**Task item:**
Gather every line from the entries below that includes "than".

Material provided Block Start

The energy gap is 0.22 eV for Hf₃Fe(CuS₄)₂, 0 eV for HfRh₃, 1.3 eV for KHfCuSe₃, 2.85 eV for SmHfO₂N, 0 eV for HfOsP and 2.02 eV for K₄Hf₃Se₁₄.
The energy gap is 3.25 eV for Na2ZnGe2S6, 1.7 eV for zinc manganese oxide, 1.9 eV for SmZnAsO and 2.79 eV for Zn4In2S7.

Q: What Vickers hardness has been measured for Rh0.38Cu0.62 (microhardness HV0.02)?
A: 304 kgf/mm².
{"formula": "Pb3(AsO4)2", "source": "measured", "density [g/cm³]": 7.8}
{"formula": "C (Fd-3m, diamond, 300 K)", "source": "measured", "density [g/cm³]": 3.5}
{"formula": "Ce (Fm-3m, fcc, 288 K)", "source": "measured", "density [g/cm³]": 6.9}
{"formula": "C (Fd-3m, diamond, natural diamond)", "source": "measured", "density [g/cm³]": 3.5}
{"formula": "Cr (Im-3m, bcc, 293 K)", "source": "measured", "density [g/cm³]": 7.2}
{"formula": "Na4B10O17(H2O)5 (nasinite)", "source": "measured", "density [g/cm³]": 2.1}
{"formula": "CaB2O4 (IV, high-pressure form made at 25-40 kbar)", "source": "measured", "density [g/cm³]": 3.4}
{"formula": "Cd", "source": "measured", "density [g/cm³]": 8.6}
{"formula": "Al (fcc, commercial-purity aluminium (1xxx series))", "source": "measured", "density [g/cm³]": 2.7}
{"formula": "CaCO3 (powder, ground natural calcium carbonate filler)", "source": "measured", "density [g/cm³]": 2.7}
{"formula": "Na2Mn5FeAl(PO4)6 (bobfergusonite, monoclinic)", "source": "measured", "density [g/cm³]": 3.5}
{"formula": "PuF3 (hexagonal, tysonite type)", "source": "measured", "density [g/cm³]": 9.3}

formula	Schottky barrier for electrons (experimental) [eV]
GaAs (FATFET gate, oxygen-containing evaporated TiN film under Au, ideality factor 1.12, with TiN, 298 K)	0.61
InP (n-type, with Cu, 300 K)	0.44
Si (heavily doped n-type, annealed 300 C, with Mg2Si)	0.52
Ge (collector of metal-base transistor, with Au)	0.45
SiC (P63mc, (0001) face, 4H, annealed at 300 C, with Pd)	1.3
Ga2O3 ((010) face, β, inhomogeneous barrier, with Au, 300 K)	2
CdTe (n-type, highest reported value, with Bi, 300 K)	0.78
SiC (P63mc, 4H, as-deposited contact, zero-bias apparent barrier, with Ni, 298 K)	1.6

Values from experiment

- SnO2 (P42/mnm, cassiterite): volume thermal expansion coefficient (measured) 16 10⁻⁶/K
- CaI2 (P-3m1, 293 to 423 K): volume thermal expansion coefficient (measured) 91 10⁻⁶/K
- Pb0.7Bi0.3Ti0.85Zn0.15O3 (tetragonal perovskite, 298 to 773 K): volume thermal expansion coefficient (measured) -6 10⁻⁶/K
- HfO2 (monoclinic): volume thermal expansion coefficient (measured) 21 10⁻⁶/K
- Lu2W0.5Mo2.5O12 (orthorhombic, 473 to 1073 K): volume thermal expansion coefficient (measured) -16.1 10⁻⁶/K
- TiO2 (brookite, 293 to 898 K): volume thermal expansion coefficient (measured) 24.6 10⁻⁶/K
- Mg2SiO4 (Pnma, forsterite, from polynomial fit to measured V(T), 1200 K): volume thermal expansion coefficient (measured) 45.33 10⁻⁶/K
- Al2O3 (300 K): volume thermal expansion coefficient (measured) 16.2 10⁻⁶/K
- Sn (463 K): volume thermal expansion coefficient (measured) 89 10⁻⁶/K
- NaAlSi2O6 (jadeite, P-V-T fit at zero pressure, K'=4 fixed, 300 to 1700 K): volume thermal expansion coefficient (measured) 26 10⁻⁶/K
- Cr2Mo3O12 (P21/c, monoclinic, 298 to 723 K): volume thermal expansion coefficient (measured) 27.9 10⁻⁶/K
- Al2SiO5 (P-1, kyanite, 298 to 1073 K): volume thermal expansion coefficient (measured) 26 10⁻⁶/K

{"formula": "CuCl (298.15 K)", "source": "experimental", "heat capacity [J/(mol K)]": 52.53}
{"formula": "Ho2O3 (300 K)", "source": "experimental", "heat capacity [J/(mol K)]": 106.9}
{"formula": "In (298 K)", "source": "experimental", "heat capacity [J/(mol K)]": 26.7}
{"formula": "Sr (298 K)", "source": "experimental", "heat capacity [J/(mol K)]": 25.1}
## ZnS (F-43m, zincblende, 300 K)
Measured results
static permittivity: 9

## (Pb0.94Sr0.06)(Ti0.47Zr0.53)O3 (ceramic, poled, perpendicular to poling axis, constant strain (clamped))
Measured results
static permittivity: 730

## BN (hexagonal, CVD bulk, at 4.8 GHz, 293 to 773 K)
Measured results
static permittivity: 5.12

## Si3N4 (amorphous, film, vapor-phase or sputtered film)
Measured results
static permittivity: 6.5

## NH4H2PO4 (ADP, along a)
Measured results
static permittivity: 56

## In2S3
Measured results
static permittivity: 13.5

## LiNbO3 (clamped, from infrared data, along c, 298 K)
Measured results
static permittivity: 26

## GaAs (approximate)
Measured results
static permittivity: 13

## Bi0.49La0.01Na0.5TiO3 (ceramic, rhombohedral, at 100 kHz, 298 K)
Measured results
static permittivity: 730

## BaO (cubic, at 1 MHz)
Measured results
static permittivity: 34

## Si (low-frequency)
Measured results
static permittivity: 11.8

## PbTiO3 (ceramic, poled, free, along poling axis)
Measured results
static permittivity: 150

## Al2O3 (R-3c, ceramic, corundum, at 1 MHz, 99.9% purity)
Measured results
static permittivity: 9.9

## La0.75Mg0.5Ta0.25W0.25O3 (ceramic, perovskite, at microwave frequency)
Measured results
static permittivity: 24

## MgF2 (film, evaporated film capacitor)
Measured results
static permittivity: 6.5

## CsNO3 (at 0.5 MHz, along c, 298 K)
Measured results
static permittivity: 8.3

Laboratory data

WO3 (γ (monoclinic, P12_1/n1), 573 K) by measurement -> monoclinic angle β 90.5 °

Reported measurements

By experiment, one obtains for Si (clathrate Si136, uncertainty 3 GPa, 298 K) a bulk modulus of 90 GPa. By experiment, one obtains for ZnS (polycrystal, cubic, polycrystal average from single-crystal data, 293 K) a bulk modulus of 78 GPa. Measurements on Ta (Im-3m, bcc, adiabatic, 300 K) yield a bulk modulus of 192 GPa. Measurements on Pb (Fm-3m, fcc) yield a bulk modulus of 40.4 GPa.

RbZn2BO3Cl2 is an insulator whose band gap is about 6.26 eV.

It takes about 2.91 eV to lift an electron across the band gap of Ba4Ge3S9Cl2.

The accepted value for the band gap of Bi2YO4Cl is around 2.5 eV.

For CsSnCl2.7Br0.3, Eg = 2.71 eV.

Bi1.5Sb0.5YO4Cl (Eg = 2.1 eV) is a semiconductor.

The valence and conduction bands of GdBi2ClO4 are separated by 2.34 eV.

It takes about 4.88 eV to lift an electron across the band gap of PbCl2.

The band gap of Cd3PCl3 (2.7 eV) is narrower than that of Li6PS5Cl (3.88 eV).

Cs3Sb1.48Bi0.52Cl9 exhibits a band gap of around 2.83 eV.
| Compound | Eg (eV) |
|---|---|
| Ca5Ga2Sb6 | 0.43 |
| Zr5Sb3 | 0 |
| BaPt2Sb2 | 0 |
| Cs3Bi1.34Sb0.66Br9 | 2.49 |
| AgSbO3 (ilmenite) | 2.4 |
| Pb3Sb8S15 | 1.6 |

{"formula": "SnSe (Fm-3m, surface, (111) face, rock-salt): change of d12 relative to bulk layer spacing, Sn-terminated, best fit to LEED I-V", "source": "measured", "value [%]": -6.2}
{"formula": "SiB3 (Imma, 100 K): Share of the Si1 site (the Si atoms on the short diagonal of the Si4 rhombi) occupied by Ge in β-Si0.806Ge0.194B3, where Ge replaces Si rather than B", "source": "measured", "value [%]": 15.44}
{"formula": "CrPS4 (C2/m, powder, 37 K): Approximate relative size of the anomaly (an upturn) in the Cr-Cr distance d1 (the J1 bond of the chains along b) at the 37 K transition between A-type antiferromagnet and paramagnet; given as a magnitude, opposite in sense to that of the chain's other Cr-Cr distance", "source": "measured", "value [%]": 0.15}
{"formula": "TlI (Cmcm, polycrystal): Relative change in the static dielectric constant of TlI on going from the orthorhombic (Cmcm) phase to the cubic CsCl-type phase, at the transition; positive means higher in the CsCl type", "source": "measured", "value [%]": 35}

[measured] Fe (bcc, for C): activation energy of diffusion = 0.86729 eV
[measured] PbSe (doped with 0.5 mol% Bi2Se3, n-type, for Pb, 673 to 1073 K): activation energy of diffusion = 1.61 eV
[measured] Nb (bcc, low-temperature region, below about room temperature, for H): activation energy of diffusion = 0.068 eV
[measured] UO2 (non-irradiated, hydrogen probably molecular, for H): activation energy of diffusion = 0.62011 eV
[measured] NaCl (for Zn, 863 to 1073 K): activation energy of diffusion = 1.03 eV
[measured] K (Im-3m, bcc, for K): activation energy of diffusion = 0.4 eV
[measured] Pb (fcc, self-diffusion, for Pb): activation energy of diffusion = 1.13 eV
[measured] Si (tritium isotope, for H, 673 to 773 K): activation energy of diffusion = 0.57 eV
[measured] Mo2C (for C, 1743 to 2000 K): activation energy of diffusion = 3.9678 eV
[measured] Si (Fd-3m, diamond, for Si): activation energy of diffusion = 4.8 eV
[measured] Si (for Co): activation energy of diffusion = 0.53 eV
[measured] ZnO (in zinc vapor, for Zn, 1073 to 1463 K): activation energy of diffusion = 3.3 eV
The accepted value for the gap of Sn0.97Ni0.03O2 is approximately 3.76 eV.

Li0.062Ni0.938O is a wide-gap material. Its gap is 3.89 eV.

The gap in Li2GeTeO6 amounts to 4.65 eV.

Li0.016Ni0.984O ($E_g$ = 3.85 eV) is a wide-gap material.

The accepted value for the gap of strontium magnesium tungstate is approximately 3.6 eV.

LaTaO2N ($E_g$ = 1.9 eV) is a semiconductor.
(TaSe4)2I
Band-gap energy: 0.26 eV

Ga0.997B0.003Se
Band-gap energy: 1.96 eV

AgGa0.5In0.5Se2
Band-gap energy: 1.4 eV

GaSe0.7Te0.3
Band-gap energy: 1.79 eV

CsAgSe4
Band-gap energy: 1.63 eV

Bi2Pd(SeO3)4
Band-gap energy: 2.06 eV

Material provided Block End

**Task answer:**
The band gap of Cd3PCl3 (2.7 eV) is narrower than that of Li6PS5Cl (3.88 eV).
{"formula": "SiB3 (Imma, 100 K): Share of the Si1 site (the Si atoms on the short diagonal of the Si4 rhombi) occupied by Ge in β-Si0.806Ge0.194B3, where Ge replaces Si rather than B", "source": "measured", "value [%]": 15.44}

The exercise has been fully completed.